Joe Koch is a 58-year-old electric operator and a self-described “Christian conservative” in Clinton Township, where Biden won by less than 1 percentage point in 2020 after Trump won it by 4 points in 2016.  He called California a “mismanaged” state, blaming Newsom for the state’s budget deficit. “He’s just a populist guy, good hair, but I don’t see him governing,” Koch said.

But Harris’ California roots are “secondary” compared to her policy stances, Koch said. “She could be from New Mexico or Washington,” he said.

Tamela Washington, a 55-year-old Democratic voter, also does not associate Harris with California. She said she only began to notice Harris when she was in the U.S. Senate.

“It doesn’t matter whether she’s from California, Hawaii, Timbuktu. Doesn’t matter. It just blinds us from … what connects us and what keeps us wanting to make this country just better every day,” she said.

Among Michigan’s Arab community, Harris’ California roots fade even further into the background.

Boasting the nation’s second-largest Middle Eastern population, Michigan is home to Dearborn, the first and the largest Arab-American majority city in America. Democratic voters here, partly angered by Biden’s support for Israel in the Gaza war, overwhelmingly voted “uncommitted” over Biden in the March primary.

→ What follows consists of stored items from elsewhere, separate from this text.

tetragonal Hf2Au [I4/mmm, #139] by PBE → average DOS within approximately ±0.2 eV of the Fermi level 0.365 states/eV per atom, ⟨vF⟩ 4.842 10⁵ m/s
tetragonal Fe3Co3Zn2C2 [P4mm, #99], +2% (001) biaxial strain by PBEsol → average DOS within approximately ±0.2 eV of the Fermi level 0.790 states/eV per atom, degree of spin polarisation around EF -68.50 %, maximum local spin moment 1.521 Bohr magnetons, strain energy per atom 13.12 meV per atom, avg. in-plane stress (+ = tension) 9.694 GPa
Calculated properties

| compound | space group | system | theory | remark | result | measured |
|---|---|---|---|---|---|---|
| PdAg2 | Immm | (001) surface, 17.3 Å film | revPBE | - | total DOS at the Fermi energy 0.275 states/eV per atom | - |
| SnGe3 | R3m, rhombohedral | - | DFT (PBE) | - | a 4.240 angstrom; cell length c 20.82 angstrom; crystal density 5.174 g/cm³; average nearest-neighbour interatomic distance 2.548 angstrom; shortest distance between non-H atoms 2.493 angstrom | - |
| fcc Rh | - | (311) facet, 12.5 Å film | DFT (PBEsol) | - | vacuum work function 4.89 eV | Rh (fcc, Fm-3m): work function 4.8 eV (photoelectric) |
| 24R-SiC | - | As at the C position (site 3 of 8), 12.5% As | WC | doubtful | total spin magnetic moment of the cell 0.009 Bohr magnetons; highest spin moment of any atom 0.001 Bohr magnetons | - |
| Ni2B | I4/mcm, tetragonal | neutral missing Ni atom, 24-atom cell, Ni-rich | r2SCAN meta-GGA | doubtful: it includes the strain energy of another functional's geometry | formation energy 1.74 eV | - |
| B2 CuZn | - | (110) facet, 6.3 Å film | DFT (PBE) | - | vacuum work function 4.64 eV | - |
| Hf2PtNiSn2 | R3m, rhombohedral | (11-20) facet, 8.7 Å film | DFT (PBEsol) | - | vacuum work function 4.35 eV | - |
| 1T-SnSe2 | P-3m1, trigonal | atomically thin sheet, 2 layers | r2SCAN+rVV10 | - | electron affinity χ 5.36 eV | SnSe2 (P-3m1): electron affinity 5.18 eV (n-type) |
| Co2NiPtSi8 | I4/mmm, tetragonal | - | DFT (PBE) | doubtful: it includes the strain energy of another functional's geometry | formation energy -0.43 eV atom⁻¹ | - |
| MoGeSi | I4mm | (110) surface, 9.3 Å film | DFT (PBE) | - | vacuum work function 4.24 eV | - |
| In2SeS | R3m, rhombohedral | atomically thin sheet, 1 layer | BLYP+D3 | doubtful | IP 5.84 eV | - |
| SnSiO4 | C2 | (100) surface, 9.9 Å film | r2SCAN meta-GGA | - | electron affinity χ 7.11 eV | - |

Compound & Space group & Case & Method & Remark & Result & expt. \\
\hline
platinum ditelluride & - & nanosheet, +0.75% uniaxial strain along a shortest lattice vector & DFT (PBE) & - & mean distance to the closest neighbouring atom 2.715 Å; z$_{max}$ − z$_{min}$ of the atomic positions 2.785 Å; minimum first-shell coordination distance d$_{min}$ of Te 2.715 Å; longest center-to-vertex distance in the Te coordination polyhedron 2.721 Å; in-plane transverse strain -0.209 % & - \\
Pb$_{2}$SnTiS$_{6}$ & Pm, #6 & - & DFT-LDA & - & volume per atom 24.0 Å³ per atom & - \\
ordered Ga$_{0.25}$Al$_{0.75}$N & Pm, #6 & - & HSE06@PBE & - & calculated VBM–CBM gap 4.71 eV & Ga0.25Al0.75N (alloy, P63mc): band gap 5.2 eV (film, doped, 295 K, photoluminescence) \\
hafnium dioxide & C2/m, #12 & +1.6% biaxial strain in the (100) plane & GLLB-SC & - & directional harmonic mean hole mass ⟨1/m$_{h}$*⟩⁻¹ 5.465 m_e & - \\
FeZn4O5 & P1 & - & PBE+U & - & formation energy from the elements -1.70 eV per atom & - \\
wurtzite AlSb & P63mc & - & DFT (r2SCAN) & - & wavenumber of the lowest-lying optical phonon at the Brillouin zone centre (negative if imaginary) 51.10 cm⁻¹ & - \\
Pd3Cu & Cmmm & -1.6% biaxial strain in the (001) plane & DFT (PBEsol) & - & density of states within about 0.2 eV of the Fermi energy 1.092 states/eV per atom; Fermi velocity averaged over the Fermi surface 3.327 10⁵ m/s; ⟨σ$_{∥}$⟩ (tension positive) -4.859 GPa & - \\
Y$_{2}$ScAlO$_{6}$ & P$\bar{6}$m2, #187 & +0.5% biaxial strain in the (0001) plane & DFT (PBEsol) & - & relative change in the (0001) interplanar spacing -0.504 % & - \\
MgMnO2 & I41/amd & - & DFT (r2SCAN) & - & magnetic moment per atom 0.00 μB per atom & - \\
arsenic(III) selenide & C2/m, #12 & - & HSE06@PBE & - & calculated VBM–CBM gap 0.95 eV & As2Se3 (amorphous): optical gap 1.76 eV (Tauc plot) \\
titanium orthosilicate & Pmma, #51 & on the lattice of SnSiO4 & DFT (r2SCAN) & doubtful & directional harmonic mean hole mass ⟨1/m$_{h}$*⟩⁻¹ 1.402 m_e & - \\
Cu2CoSiS4 & I-42m & +0.8% biaxial strain parallel to (001) & DFT (PBEsol) & - & volume per atom 16.9 Å³ per atom & unstrained Cu2CoSiS4 (I-42m): volume 17.87 Å³/atom (diffraction) \\
ordered Sn$_{2.5}$Ge$_{0.5}$C$_{2}$ & R3m, #160 & at 5 GPa & SevenNet-0 (machine-learned potential) & - & volume per atom 17.6 Å³ per atom & - \\
LuCuNBr & P3m1, #156 & - & PET-OMat-S (machine-learned potential) & - & volume per atom 18.6 Å³ per atom & - \\
ordered Hf$_{0.5}$Ti$_{0.5}$O$_{2}$ & Pc, #7 & -1.6% biaxial strain in the (001) plane & PET-OMat-S (machine-learned potential) & - & volume per atom 10.8 Å³ per atom & - \\
B2 AuLu & Pm$\bar{3}$m, #221 & - & DFT (PBE) & - & volume per atom 22.1 Å³ per atom & volume 21.35 Å³/atom (diffraction) \\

Calculated properties

| compound | space group | system | measured | theory | theoretical band gap [eV] |
|---|---|---|---|---|---|
| Nb3CuAg | I4mm | - | - | HISS | 0.0 |
| SnB2TiO6 | No. 148 | biaxially strained by +0.8% in the (11-20) plane | - | HSE | 3.2 |
| Zn3S2Te | I-4m2 | -1.5% uniaxial strain along [001], other dimensions held | - | r2SCAN-L | 1.6 |
| RbYTe2 | No. 166 | - | - | HSE | 2.1 |
| argutite (GeO2) | - | shear strain of +3% between the [001] and [110] directions | unstrained GeO2 (rutile, P42/mnm): band gap = 4.68 eV (10 K, optical absorption) | r2SCAN+D3(BJ) | 2.6 |
| ZnPt2Si2 | No. 12 | at the lattice parameters of MgPt2Si2 | - | HSE | 0.0 |
| TaMoSi | No. 63 | - | - | HSEsol+SOC | 0.0 |
| BaLaPd2 | No. 123 | - | - | WC | 0.0 |
| BaPt4Cd | No. 216 | biaxially strained by +2% in the (001) plane | - | HSE | 0.0 |
| Mg2HgZn3S6 | No. 156 | - | - | HSEsol | 2.1 |
| CdZn4O5 | R3m | +2% biaxial strain in the (0001) plane | - | DD-r2SCANH | 2.3 |
| Cd2Zn4Se4STe | No. 1 | at the lattice parameters of Mg2Zn4Se4STe | - | HSE | 2.3 |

During Wednesday’s rally, a small group of pro-Palestinian student protesters from the University of Michigan briefly interrupted Harris’ speech before security escorted them out. They chanted: “Kamala Kamala you can’t hide, we won’t vote for genocide!”

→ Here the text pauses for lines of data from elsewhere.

According to HSE12, TiNb$_2$Ru$_3$(11-20) surface (P-3m1) (8.8 Å slab) (remark: doubtful) has a density of states within about 0.2 eV of the Fermi level of 0.369 states/eV per atom.
At the DFT-LDA level, Zr$_3$TeSe$_5$ (Cm) shows a density of states within about 0.4 eV of the Fermi level of 0.203 states/eV per atom.
At the hybrid DFT (HSE06) level, substitutional Br on the Se site (BrSe) in CdSe (Fm-3m) (1/16 substitution) shows a substitution energy of -0.5 eV.
According to hybrid DFT (HSE06), chalcopyrite InGaSb$_2$(110) surface (8.9 Å slab) has a theoretical band gap of 1.2 eV. As measured, bulk Ga0.5In0.5Sb (alloy, F-43m) has a band gap of 0.34 eV.
According to PET-MAD-S 1.6 (machine-learned potential), a neutral Al monovacancy (VAl) (site 4 of 4) in InGa$_2$Al$_5$N$_8$ (Pmm2) (32-atom cell, μ$_i$ = μ$_i$(pure element)) has a formation energy of 8.0 eV.
At the r2SCAN+D3(BJ) level, substitutional B on the C site (BC) (site 3 of 4) in ZrTi$_5$C$_6$ (P4/mmm) (1/24 substitution) shows a substitution energy of 1.7 eV.
According to hybrid DFT (HSE06), the (100) surface of LaRhNiSnAs (P4/nmm) (8.6 Å film) has a theoretical band gap of 0.0 eV.
According to r2SCAN+D3(BJ)-ATM, Ga$_8$As$_5$SeSb$_2$ (C2) (distant pair) (remark: doubtful: it includes the strain energy of another functional's geometry) has an interaction energy of the pair (negative for attraction) of 0.054 eV.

Computed values

Ga0.125Al0.875Sb/InSb0.5P0.5 heterostructure on Ga0.125Al0.875Sb(001) | HSE06 + spin-orbit coupling | CBO (InSb0.5P0.5 relative to Ga0.125Al0.875Sb) -0.937 eV | VBO (Ga0.125Al0.875Sb relative to InSb0.5P0.5) -0.051 eV | calculated bandgap of Ga0.125Al0.875Sb 1.470 eV | calculated bandgap of InSb0.5P0.5 0.482 eV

At the r2SCAN meta-GGA level, Sm3InC (Pm-3m, No. 221) shows a ρ_calc of 7.45 g cm⁻³, an energy relative to the most stable decomposition products of -75 meV per atom and a DOS(EF) of 0.20 per eV per atom. According to r2SCAN meta-GGA, Hf3V3Ga2B (P-62m, No. 189) has a ρ_calc of 9.92 g cm⁻³, an energy relative to the most stable decomposition products of 58 meV per atom, an E_coh of 5.46 eV/atom and a DOS(EF) of 0.30 per eV per atom.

Within PBEsol, BaO4Ru (Pnma, no. 62) is found to have a maximum magnetic moment on an individual atom of 0.62 μ_B, a magnetization of 0.00 T and an energy advantage of parallel spin alignment over the best alternative arrangement of -61 meV per magnetic atom.
Zr3Co4Sn (I41/amd) was studied in r2SCAN, where its maximum magnetic moment on an individual atom equals 1.39 μ_B, its magnetization equals 0.36 T, its absolute value of the spin polarization at EF equals 96 % and its energy advantage of parallel spin alignment over the best alternative arrangement equals 99 meV per magnetic atom.
CoFeGeRu (P4/nmm, no. 129) was studied in r2SCAN, where its maximum magnetic moment on an individual atom equals 3.15 μ_B, its magnetization equals 1.18 T, its absolute value of the spin polarization at EF equals 74 % and its energy advantage of parallel spin alignment over the best alternative arrangement equals 69 meV per magnetic atom. As measured, CoFeGeRu (F-43m) has a saturation moment per atom of 1.25 μB (5 K, isothermal magnetisation).
Within r2SCAN, Cs2Np3O11 (P4mm, no. 99) is found to have a maximum magnetic moment on an individual atom of 0.98 μ_B, a magnetization of 0.00 T and an energy advantage of parallel spin alignment over the best alternative arrangement of -21 meV per magnetic atom.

Computed values

Compound	Symmetry	Method	Bulk modulus [GPa]
Ir2 Nb1 Ti1 Y1	I-4m2, tetragonal	PET-OMAD-S (machine-learned potential)	159
Ru4 Sn4 Sr3	I-43m, cubic	PET-OMat-S (machine-learned potential)	77
Y4InS3	I4/mmm	HSEsol	84
Nb5VCr2	C2	DFT (PBEsol)	197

Compound, Symmetry, System, Method, Result, experiment
monoclinic indium monoselenide, "C2/m, no. 12", -, r2SCAN with independent particles and rev-vdW-DF2's gap, IPA optical dielectric constant 12.56; spread in the absorption edge across light polarizations 0.33 eV, InSe (phase not stated): electronic permittivity 6.2 (in the basal plane)
strontium nitride bromide (Sr2NBr), "R-3m, no. 166", -, r2SCAN with independent particles and HSE06's gap, IPA optical dielectric constant 4.40; Abbe no. 11.4; spread in the absorption edge across light polarizations 0.00 eV; photovoltaic efficiency limit for an absorber thickness of 500 nm 4.9 %; absorption coefficient at 589 nm 0.00 per μm, -
KNbS3, Cmc21, "gap: HSE06, wavelength: 589, thickness: 500", r2SCAN with independent particles and HSE06's gap, IPA optical dielectric constant 6.22, -
potassium hexaiodoplatinate (K2PtI6), "I4/m, no. 87", -, r2SCAN+rVV10 with independent particles and r2SCAN+rVV10's gap, IPA optical dielectric constant 7.53; spread in the absorption edge across light polarizations 0.32 eV, -
GeAs2Te4, "R-3m, no. 166", -, r2SCAN with independent particles and optB86b-vdW's gap, IPA optical dielectric constant 76.87; spread in the absorption edge across light polarizations 0.01 eV, -
hexagonal Ge2Sb2Te5, P-3m1, -, r2SCAN+D4 with independent particles and r2SCAN+D4's gap, IPA optical dielectric constant 49.63; spread in the absorption edge across light polarizations 0.23 eV, "Ge2Sb2Te5 (alloy, Fm-3m): electronic permittivity 37.1 (film, FTIR reflectance and ellipsometry)"
beta-LiAsSe2, -, -, r2SCAN+rVV10 with independent particles and r2SCAN+rVV10's gap, IPA optical dielectric constant 12.53; spread in the absorption edge across light polarizations 0.23 eV, -
Cs2Br5Cl, "P21/m, no. 11", -, r2SCAN+rVV10 with independent particles and HSE06's gap, IPA optical dielectric constant 4.02; Abbe no. 9.7; spread in the absorption edge across light polarizations 0.32 eV; absorption coefficient at 589 nm 0.00 per μm, -
chalcopyrite cadmium tin phosphide, "I-42d, no. 122", -, r2SCAN+rVV10 with independent particles and r2SCAN+rVV10's gap, IPA optical dielectric constant 10.98; spread in the absorption edge across light polarizations 0.10 eV, "electronic permittivity 10 (chalcopyrite, 300 K, unpolarized, infrared)"
Mo3Se2S4, "P-62m, no. 189", -, r2SCAN+rVV10 with independent particles and HSE06's gap, IPA optical dielectric constant 10.75; spread in the absorption edge across light polarizations 0.75 eV; photovoltaic efficiency limit for an absorber thickness of 500 nm 16.4 %; absorption coefficient at 589 nm 0.11 per μm, -
NaInTe2, I4/mcm, -, r2SCAN+rVV10 with independent particles and HSE06's gap, IPA optical dielectric constant 8.20; spread in the absorption edge across light polarizations 0.19 eV; photovoltaic efficiency limit for an absorber thickness of 500 nm 8.9 %; absorption coefficient at 589 nm 0.12 per μm, -
AgI2, "C2/m, no. 12", -, r2SCAN+rVV10 with independent particles and HSE06's gap, IPA optical dielectric constant 5.46; spread in the absorption edge across light polarizations 0.14 eV; photovoltaic efficiency limit for an absorber thickness of 500 nm 10.8 %; absorption coefficient at 589 nm 0.07 per μm, -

Formula & System & Functional & Expectation value of S² at a separation of 1.3 Å & Expectation value of S² at a separation of 1.4 Å & Expectation value of S² at a separation of 1.5 Å & Expectation value of S² at a separation of 1.6 Å & Expectation value of S² at a separation of 1.8 Å & Expectation value of S² at a separation of 2 Å \\
\hline
an isolated pair of neutral Mn and Xe atoms & lowest electronic state found, spin-unrestricted & scalar-relativistic r²SCAN & 3.76 & 3.76 & 3.76 & 3.77 & 8.77 & 8.79 \\
isolated neutral C–Mg atom pair & lowest-energy state found, separate α and β spatial orbitals & scalar-relativistic r²SCAN & 2.01 & 2.67 & 2.69 & 2.70 & 2.69 & 2.66 \\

Simulation summary

Task: estimate the r2SCAN result for the (001) surface of baddeleyite-type TiO2 in P21/c (4.9 Å film).
Answer: conduction band minimum below the vacuum level 4.64 eV
Measurements on TiO2 (rutile, P42/mnm) find an electron affinity of 3.9 eV (approximate).

Task: estimate the PBE result for Pd<sub>5</sub>PtGa<sub>2</sub> in I4/mmm, tetragonal (remark: doubtful).
Answer: electronic density of states near the Fermi level (within about 0.4 eV) 0.745 states/eV per atom

Q: What does PBE+D3 give for Al<sub>4</sub>P<sub>3</sub>As in R3m, rhombohedral?
A: The hole conductivity effective mass (directional harmonic mean) is 0.339 m₀.

Task: estimate the PET-OMat-S (machine-learned potential) result for WZ aluminum arsenide.
Answer: K<sub>0</sub> 67 GPa
In experiments on AlAs (zincblende, F-43m), the bulk modulus is 77 GPa.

At the hybrid DFT (HSE06) level, orthorhombic CdZn2STe2 (#44) shows a computed lowest direct band-gap energy E_dir of 1.593 eV.

At the r2SCAN+rVV10 level, trigonal RbNaPb2As2 (#156) shows a computed lowest direct band-gap energy E_dir of 0.681 eV.

At the BLYP level, rhombohedral calcium stannate (CaSnO3) (#148) shows a computed lowest direct band-gap energy E_dir of 3.537 eV.

At the hybrid DFT (HSE06) level, the monoclinic BaYCuSe3 (0 1 0) surface (#11) (4.1 Å slab) shows a computed lowest direct band-gap energy E_dir of 2.933 eV.

At the HSEsol+SOC level, a (10-11)-oriented film of ZrGe2O6 (approximately 12 Å thick, indexed in the ordered unit cell, with S on the outermost O sites) shows a computed lowest direct band-gap energy E_dir of 3.832 eV.

At the MS0 level, the (100) surface of LaAgO (P4/nmm) (6.0 Å film) shows a computed lowest direct band-gap energy E_dir of 0.274 eV.

At the HSE03+SOC level, the hexagonal CaCuSb (11-20) surface (#194) (6.6 Å slab) shows a computed lowest direct band-gap energy E_dir of 0.959 eV.

At the HSE12s level, rhombohedral CoI3 (#148) shows a computed lowest direct band-gap energy E_dir of 1.924 eV.

According to DFT-LDA, the hexagonal potassium bismuthide (0001) surface (#194) (21.7 Å slab) has a computed lowest direct band-gap energy E_dir of 0.198 eV.

According to r2SCAN+D3(BJ), monoclinic Mo3Re2S7Te3 (#8) (remark: doubtful: the gap is so narrow that the bands may be crossed or inverted) has a computed lowest direct band-gap energy E_dir of 0.552 eV.

At the HSE12s level, the monoclinic Rb2HOCl (0 1 0) surface (#11) (4.4 Å slab) shows a computed lowest direct band-gap energy E_dir of 4.744 eV.

At the hybrid DFT (HSE06) level, the orthorhombic Si2GeSn (0 1 0) surface (#42) (film thickness: 9.7 Å, termination: H) shows a computed lowest direct band-gap energy E_dir of 1.494 eV.

According to N12-SX, HfZr2S6 (R-3) has a computed lowest direct band-gap energy E_dir of 2.407 eV.

According to DFT-LDA, a two-dimensional crystal of orthorhombic WSSe (#58) (3-layer stack) has a computed lowest direct band-gap energy E_dir of 1.476 eV. Measurements on WSSe (alloy, P63/mmc) find an optical gap of 1.77 eV (1 layer, micro-photoluminescence peak).

According to DFT (PBEsol), the orthorhombic YTaN2O (0 0 1) surface (#62) (11.0 Å slab) has a computed lowest direct band-gap energy E_dir of 1.942 eV. As measured, bulk YTaN2O (alloy, Pnma) has a band gap of 2.1 eV (diffuse reflectance).

According to hybrid DFT (HSE06), the trigonal CdZn2S2Te (11-20) surface (#156) (6.1 Å slab) has a computed lowest direct band-gap energy E_dir of 2.610 eV.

“It seems that the number one driving factor in this race will be the Gaza issue. People are not looking at much else,” said Qarim Abdullah, an imam at the American Muslim Center in Dearborn since 2018. A sense of “betrayal” by Biden’s Gaza policies, he said, has driven some to vote for Trump.

And in Arizona — a traditionally-red Sun Belt state that Biden narrowly flipped in 2020 — Harris’ record on illegal immigration at the border will come into laser focus.

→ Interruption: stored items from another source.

First-principles data

Compound	Space group	System	Functional	Remark	Result
PbOsF6	R-3	-	DFT-PBEsol	without LO-TO splitting	highest Γ-point phonon frequency 604 cm-1
orthorhombic Mg2 Mo1 O5	Cmcm, No. 63	-	SevenNet-0 (machine-learned potential)	-	V/N 12.4 Å^3/atom
hexagonal Lu1 N2 V1	P6_3/mmc, No. 194	-	PET-MAD-S 1.6 (machine-learned potential)	-	G_VRH 159.2 GPa; Young's modulus (Voigt–Reuss–Hill average) 387.2 GPa; elastic constant C11 438.7 GPa; elastic constant C12 135.3 GPa; elastic constant C13 97.73 GPa; elastic constant C33 509.4 GPa
cubic Cr7 Ge1	Pm-3, No. 200	biaxial ε_∥ = +1%, (001) plane	r²SCAN+SOC	-	density of states within about 0.2 eV of the Fermi energy 0.771 states/eV per atom; strain energy E_s 3.915 meV per atom; mean in-plane normal stress in the tension-positive convention 5.298 GPa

DFT results

- Ac3P2S [Immm]: r²SCAN+rVV10 energy of formation -2.00 eV per atom
- PtCuBe2 [Fm-3m], interstitial H: r2SCAN meta-GGA change of the cell's net moment with one H atom added 0.00 μB
- Mg₃Ni₄P₄ [#71]: r2SCAN meta-GGA density 4.95 g/cm³, energy above competing phases 48 meV/atom, cohesive energy 4.00 eV/atom, states at Fermi level 0.40 per eV per atom
- ordered Hg₀.₃Cd₀.₇F₂ [#12]: r²SCAN+rVV10 volume 13.2 Å³ per atom
- Ti7Ta2Pd11 [P4mm], no spin: r2SCAN meta-GGA energy of formation -0.53 eV per atom
- ThNH [R-3m]: r2SCAN meta-GGA shear modulus 56 GPa, Young's modulus 145 GPa
- Ac₃Cu₄Ge₄ (112) surface [#71]: r2SCAN meta-GGA surface energy 1.05 J/m²
- Pd₇Al₁₂ [#6]: r2SCAN meta-GGA volume 16.4 Å³ per atom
Simulation summary

Within rev-vdW-DF2, C2Nb4SSeTe2 (Cm, monoclinic) (remark: doubtful: it includes the strain energy of another functional's geometry) is found to have a mixing energy relative to Nb2CSTe and Nb2CSeTe in the P3m1 structure of 0.778 meV atom⁻¹.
We ran r2SCAN meta-GGA on BeZn₂CdSeTe₃ (Pm, monoclinic) (pressurized to 8 GPa) and found that its first-shell Be bond distance (max.) is 2.395 Å and its relative volume change is -11.22 %. When ZnSnSSe (Cm, monoclinic) is calculated with r2SCAN meta-GGA, the static dielectric constant κ is 10.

Within optB88-vdW//rev-vdW-DF2, the surface step H2O* + I* → HI* + OH* on the (0001) face of cobalt (remark: not checked against measurements) is found to have a reaction energy (each species adsorbed separately) of 1.39 eV.
An N atom (in C6H4N3; bonded to N and C, and to Zr of the surface) of reacted benzotriazole (split into C6H4N3 (on Zr) and H (on O)) on hydroxylated monoclinic ZrO2(-111), with 4.5 bridging OH per nm² (coverage 0.75 per nm²) was studied in HSE06 ΔSCF on r²SCAN+rVV10 geometries (remark: its lab check passed, but had no case like this; other products may be lower), where its core-level N 1s binding energy (from the vacuum level of the adsorbate-free surface, calibrated to one measured line) equals 404.24 eV.
The initial uptake of (cyclopentadienyl)tris(dimethylamido)hafnium after the inhibitor trimethoxy(phenyl)silane (100 Pa; a full layer wherever it stays) on bare W(110) surface relative to amorphous SiO2 with 4.1 OH nm⁻² (under 10 Pa of precursor) was studied in transition-state theory on optB88-vdW//r²SCAN+rVV10 (no better than guessing on published processes) (remark: r2SCAN+rVV10 missed its lab check on sticking probabilities; first steps on ideal surfaces, not a film's selectivity; one patch of a glass that a learned potential made; the slab has a lower form; this approach missed its lab check on selectivity; uptake on W(110) is rough), where its log10 of the uptake rate on W(110) over that on SiO2 (250 °C) equals 5.8 and its log10 of the uptake rate on W(110) over that on SiO2 (350 °C) equals 4.8.
An In atom (bonded to 5 O; 3.86 Å from the defect) at an O vacancy (charge 0; the missing O was bonded to 2 In and 1 Ga; nearest metals In at 1.7 Å, In at 1.8 Å, Ga at 2.2 Å, In at 3.6 Å and Zn at 3.8 Å) in amorphous In-Ga-Zn oxide (In:Ga:Zn = 10:1:1) was studied in HSE06 on r²SCAN geometries (remark: such values missed their lab check, which had only other elements; a learned potential made the glass; it may ionize in a larger cell), where its quadrupole coupling C_Q of ¹¹⁵In equals -127 MHz.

The Grand Canyon State’s border with Mexico makes immigration a top concern among its voters. The state’s GOP-led Legislature placed a controversial measure on the November ballot that would allow state and local law enforcement to crack down on illegal border crossings, even though courts deem it a federal power.

Harris — portrayed by Republicans as a liberal “border czar” lenient on illegal migrants — has gone on the offense, tapping into her background cracking down on transnational gang activities as California’s attorney general.

“In that job, I walked underground tunnels between the United States and Mexico,” she said at a rally in Atlanta. “I went after transnational gangs, drug cartels and human traffickers that came into our country illegally. I prosecuted them in case after case, and I won.”

But on other issues, Harris’ California brand could prove to be an advantage, especially abortion.

Arizona Democrats hope her outspokenness on abortion rights — another proposal that could also land on the state’s November ballot — appeals to independent voters and disenfranchised Republicans.

“She’s always been an advocate for women’s health care, and she’s a woman. She gets us,” Patti O’Neil, chairperson of the Maricopa County Democratic Party, said of Harris.

Harris’ support for abortion rights won over Karla Grote, a developer in Gilbert and a former Republican who re-registered as independent after becoming disillusioned with Trump.

“I don’t hate her policies. I don’t hate her thought patterns. Well, she’s pro-choice! That’s a big one for me,” Karla Grote shouted while talking to her husband at Detroit Metropolitan Airport, waiting for a delayed flight back home to Arizona.

“Anybody miss that?” McClellan Grote asked while rolling his eyes, drawing a few chuckles from passengers nearby.